Rule 4: Am I speaking with intent to praise or to damn the group that the word targets? If to praise, I am out of touch even if I'm not malicious, and I'm possibly still a racist. If to damn, then I am probably both malicious and racist—and will certainly be taken to be.
To put these rules into practice, consider the use of “Chinaman” in the title of my book. The phrase originated in the 1850s when Chinese immigrant laborers were given the most dangerous and thankless tasks in building America’s railroads and mining its mountains, such that their chances of survival were often slim to none. It entered into the lexicon like “Indian giver” or “Welshing on a promise”—colorful ways to couple undesirable behavior and undesirable ethnicity.
It's been a long time since the phrase was in common usage. But I myself am what used to be called a “Chinaman” (Rule 1). I am aware that it's been used a slur (Rule 2). And I am indeed mocking the slur by reappropriating it and using it about myself (Rule 3).
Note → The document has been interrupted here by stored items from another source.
crystal & space group & system & method & remark & result \\
\hline
GaN(0001) contacted by HfGe$_{2}$ & - & - & ML-r²SCAN with HSE06 band edges & this method failed a lab check & electron barrier height 0.43 eV \\
Sm2MgS4 & Fd-3m & - & ML-r2SCAN & 4f levels left out & predicted E$_{gap}$ 2.02 eV \\
CrFe15Cu12Ru3 & P-3m1 & (01-11) surface & ML-RPBE & - & E$_{ad}$ of O using RPBE -0.70 eV \\
V7O6Ir2 & Fm-3m & - & ML-r2SCAN & - & predicted E$_{gap}$ 0.00 eV \\
Co(0001) on a LaInO$_{3}$(010) substrate & - & - & ML-r²SCAN+rVV10 with HSE06 band edges & - & electron barrier height 1.77 eV \\
Ir host with Al solute at T = 700 K & - & - & ML-r2SCAN & - & free energy of grain boundary segregation -0.23 eV \\
AmLa$_{3}$O$_{6}$ & Ia-3 & neutral lanthanum-site vacancy, La-rich & ML-r2SCAN & - & ΔE$_{f}$ 9.58 eV \\
Al2Rh3Sn2 & R3m & - & ML-r2SCAN & - & predicted E$_{gap}$ 0.00 eV \\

More precisely, I am using it with irony and paying homage to my immigrant father’s ironic sense of humor. Chao-hua Liu was a sponge for American idiom and slang when he came here in the late 1950s. Somewhere along the way he learned this phrase, realized it was to be used against him and his kind, and decided to defang it by applying it to trivial everyday situations: “The Yankees have a Chinaman's chance of coming back in the ninth inning,” he'd say when I was a kid. Or if it was almost closing time at Shop-Rite, “You have a Chinaman's chance of getting there on time!” He taught me how wit can neuter malice—how new Americans can repurpose the language, taking control of words meant to control.
I recently was told another such story about Wing Luke, the first Asian American elected to the Seattle City Council (or to any office in the entire Northwest) in 1962. When he was running, a white politico told him he didn't have a Chinaman's chance of winning the election. Luke replied, without missing a beat, “On the contrary—I am the only one with a Chinaman's chance.” That’s how you upend a racist.
In a similar vein, consider that the ABC network recently greenlit a sitcom for 2015 called Fresh Off the Boat, based on the irreverent memoir of celebrity restaurateur, chef, and television personality Eddie Huang. As Huang was aware when he wrote his book, “fresh off the boat” or “FOB” has long been used by native-born Americans to insult new immigrants who seem crudely unassimilated. But among some Asian Americans, it’s also used sarcastically, even playfully.
So Huang now reclaims “FOB” to make light of the way it has been used. That nuance may be lost on some who will watch the sitcom. But this is how race talk evolves. And as Ta-Nehisi Coates has written perceptively about “nigger,” the fact that some people will miss the nuance of how a community reclaims a word about itself is no justification for barring the community from using the word.